Terence Tao wrote a very interesting post on 1515 → 255. By starting with a set of really strong axioms, and then doing the commutativity of squaring and cubing, he eventually showed that the axioms were inconsistent. He then fixed the collisions by using the cubing operator and adding modified (new) axioms.
It felt like dynamic play of resilience and imagination. Very diffusionese.
Continuously re-imagining the ruleset while starting from the rather-tight axioms, and fixing the collisions was the way to go. (Even then, we’d still need the ATPs). Similar rules apply to software and writing — one edits and refines things. And looks for deep insights.
I think, for an agent, continuously re-imagining the ruleset by following the diffusionese math (noising, denoising, variational inference, and so on) in order to create formalized math is the way to go.
Axioms ← Initialize(Human Context, ATP Pipeline)
// Continuously re-imagine the ruleset and check code
while not done do
Ruleset ← UpdateRuleset(FixCollisions(Axioms))
// Diffuse
NoisedRuleset ← AddNoise(Ruleset)
DenoisedRuleset ← Denoise(NoisedRuleset)
// New ruleset
NewRuleset ← VariationalInference(DenoisedRuleset)

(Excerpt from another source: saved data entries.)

Estimated by a model fitted to DFT

[estimated r2SCAN+rVV10] Sr2SnS4 (010) with an Ag (110) overlayer (remark: this method failed a lab check: work of separation): W_sep = 0.76 J/m2
[estimated r2SCAN+rVV10] Nb (110) with a Cr (111) overlayer: W_sep = 3.63 J/m2
[estimated r2SCAN+rVV10] RbLuO2 (10-14) with an Y6WO12 (11-20) overlayer: W_sep = 1.1 J/m2
[estimated r2SCAN+rVV10] Fm-3m TiC(100) on Fm-3m Rb2PbCl6(100) (remark: this method failed a lab check: work of separation): W_sep = 0.25 J/m2
[estimated r2SCAN+rVV10] NiSi (001) with a Mn2Au (001) overlayer: W_sep = 3.62 J/m2
[estimated r2SCAN+rVV10] CdAs2O6 (10-12) with an IrF3 (10-14) overlayer: W_sep = 1.61 J/m2
[estimated r2SCAN+rVV10] InTaO4 (110) with a Ti5Si3 (10-10) overlayer (remark: this method failed a lab check: work of separation): W_sep = 3.3 J/m2
[estimated r2SCAN+rVV10] monoclinic HfZrO4 (001) [ferroelectric hafnia (100)] with a TiAl (101) overlayer (remark: this method failed a lab check: work of separation): W_sep = 2.16 J/m2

Machine-learning estimates, not calculations

Calculations on a pair made of Te substituting for N and F substituting for O in sinoite (Si$_2$N$_2$O) with surrogate HSE06 yield a binding energy (positive if they attract) (F_O(-1) + Te_N(-1) → F_O–Te_N(-2)) of 0.46 eV.

With estimated HSE06, we obtain for a pair made of a Ga antisite on the As site and C substituting for Ga in GaAs a binding energy (positive if they attract) (Fermi level at the valence band's top) of 1.03 eV.

Calculations on Ca on In's site next to Lu on Ga's site in InGaZnO4 in P2/m (an ordered alloy) with ML-predicted HSE06 yield a binding energy (positive if they attract) (between neutral defects) of 0.12 eV.

Calculations on As on O's site next to N on O's site in θ-Al2O3 in C2/m with ML-predicted HSE06 yield a binding energy (positive if they attract) (between neutral defects) of 1.8 eV.

Calculations on a pair made of a Cu interstitial defect and S at a substitutional site in Si with surrogate HSE06 yield a binding energy (positive if they attract) (between neutral defects) of 1.14 eV.

Calculations on a pair made of W substituting for Hf and Ti substituting for Hf in ordered Hf$_{0.5}$Zr$_{0.5}$O$_2$ in Pc, No. 7 (atomically ordered alloy) with ML-estimated HSE06 yield a binding energy (positive if they attract) (between neutral defects) of 0.11 eV.

Calculations on a pair made of a F interstitial defect and a Cu interstitial defect in monoclinic HfO$_2$ in P2$_1$/c, No. 14 with ML-HSE06 yield a binding energy (positive if they attract) (between neutral defects) of 4.36 eV.

Calculations on a pair made of a vanadium interstitial defect and Ge substituting for Ga in GaN with ML-HSE06 yield a binding energy (positive if they attract) (Ge_Ga(+1) + vanadium_i(0) + e⁻ → Ge_Ga–vanadium_i(0)) of 0.31 eV.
Calculated results with some random noise added

Formula & Space group & Case & Method & Remark & Result \\
\hline
monoclinic HfO2 & P21/c & Ti occupying one Hf site in the first coordination shell of the O vacancy & approximate HSE06 & - & depth of the +1/0 level below the CBM 1.36 eV \\
4H-SiC & P63mc & N_i-O_i pair & approximate HSE06 & N_i–O_i can rearrange into a lower defect; the host may rearrange around N_i–O_i(+1) & transition level for +1/-1 relative to the VBM 1.82 eV \\
monoclinic ZrO2 & - & Ni_i(0) & approximate HSE06 & - & migration barrier (within the (1 0 0) plane) 2.08 eV \\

Estimated by a model fitted to DFT

When P6_3/mmc Nb2AlC (0001) covered by Pm-3m MgAu (111) is calculated with ML-predicted r2SCAN+rVV10, the work of separation W_sep is 3.23 J/m2.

// Update axioms based on the improved ruleset
Axioms ← UpdateAxioms(NewRuleset)
// Validate & check if green
FormalizedMath ← Validate(Axioms, NewRuleset, ATP Pipeline)
end while
Gradual concept creation and formalization could be the key to long-term development of mathematics. Perhaps this combined with optimized transformers for proof generation.

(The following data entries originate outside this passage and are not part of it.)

Surrogate-model predictions

Formula	Method	Remark	Work of separation [J/m²]
hexagonal TaB$_2$(10-11) covered by cubic TiIr$_3$(100)	ML-predicted r²SCAN+rVV10	-	4.58
orthorhombic FeSe$_2$(001) covered by hexagonal Zr(0001)	ML-predicted r²SCAN+rVV10	this method failed a lab check: work of separation	3.49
Estimated by a model fitted to DFT

ML-HSE06 gives the C_O substitutional defect as a nearest neighbour of W on the Hf sublattice in monoclinic HfO2 a pair binding energy (C_O(+3) + W_Hf(+1) → C_O–W_Hf(+4)) of 0.51 eV.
Machine-learning estimates, not calculations

With surrogate r2SCAN+rVV10, we obtain for the I-4 ZnAl2Se4(100)/I-42d ZnSiAs2(100) interface a W_sep of 0.8 J/m^2.

Calculations on the Cmcm NiB(010)/Pm-3m KTaO3(110) interface with surrogate r2SCAN+rVV10 (remark: this method failed a lab check: work of separation) yield a W_sep of 0.8 J/m^2.

Calculations on the Fm-3m Li2Te(111)/P-4m2 AlGaAs2(001) [zincblende (100)] interface with surrogate r2SCAN+rVV10 yield a W_sep of 0.6 J/m^2.

With surrogate r2SCAN+rVV10, we obtain for the Cmcm Pd3S(111)/P63/mmc Ta2AlC(0001) interface a W_sep of 4.6 J/m^2.

Calculations on the Pnma Pt2Ge3(201)/P63/mmc TiSe(10-10) interface with surrogate r2SCAN+rVV10 yield a W_sep of 1.4 J/m^2.

Calculations on a Pb(111)/scheelite-structured LiYF4(101) stack with surrogate r2SCAN+rVV10 (remark: this method failed a lab check: a work of adhesion's change between two substrates) yield a W_sep of 0.3 J/m^2.

With surrogate r2SCAN+rVV10, we obtain for Fm-3m Ca(111) on Fm-3m Rb2O(110) (remark: this method failed a lab check: work of separation) a W_sep of 0.8 J/m^2.

With surrogate r2SCAN+rVV10, we obtain for a La(001)/monazite-structured LaPO4(001) stack (remark: this method failed a lab check: a work of adhesion's change between two substrates) a W_sep of 1 J/m^2.

With surrogate r2SCAN+rVV10, we obtain for the R-3c Ni3C(10-14)/P63/mmc Ti(10-10) interface a W_sep of 5.8 J/m^2.

Calculations on Pm-3m LaMg(100) on Cmcm La3TaO7(110) with surrogate r2SCAN+rVV10 (remark: this method failed a lab check: work of separation) yield a W_sep of 1.4 J/m^2.

With surrogate r2SCAN+rVV10, we obtain for an In(101)/Ti-terminated 211 MAX-structured Ti2AlC(0001) stack (remark: this method has passed no lab check, and failed one on pairs that react) a W_sep of 3.2 J/m^2.

Calculations on the Pnnm RuSb2(010)/P4/nmm ThOTe(001) interface with surrogate r2SCAN+rVV10 yield a W_sep of 0.4 J/m^2.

This document contains no calculations or measurements, only machine-learned estimates of what each named method would give. Some random noise has been added.

We consider Bi(0001) on monoclinic tungsten trioxide-type WO3(-101) with 1.83 ML of C where the two meet (remark: this method failed a lab check: a work of adhesion's change between two substrates), for which the surrogate r2SCAN+rVV10 relaxed work of separation is 0.61 J/m2.
In the case of the In_Sc substitutional defect as a nearest neighbour of Mo at an interstitial site in bixbyite Sc2O3, the association energy (energy released on pairing, with all species neutral) from surrogate HSE06 is about 0.2 eV.
Using surrogate HSE06, we find that the pair binding strength (energy by which the neutral pair lies below its separate neutral constituents) for 3C-SiC containing Cu on the Si sublattice and one Al atom in place of a host Si atom as nearest neighbours is about 0.33 eV.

Eventually, language models (and intelligent hardware) would profit from those datasets, and embrace the more mathematical side of language — i.e. it’d be possible to explicitly integrate implications between abstract concepts (think relaxed wcg that I mentioned before), and reach a more universal (not so specialized as it currently is) understanding. It’d be also possible to run simulations in order to find new insights — but that’d, as always, require compute and those abstract concept graphs.
Formalization would be key. Having soundness is critical.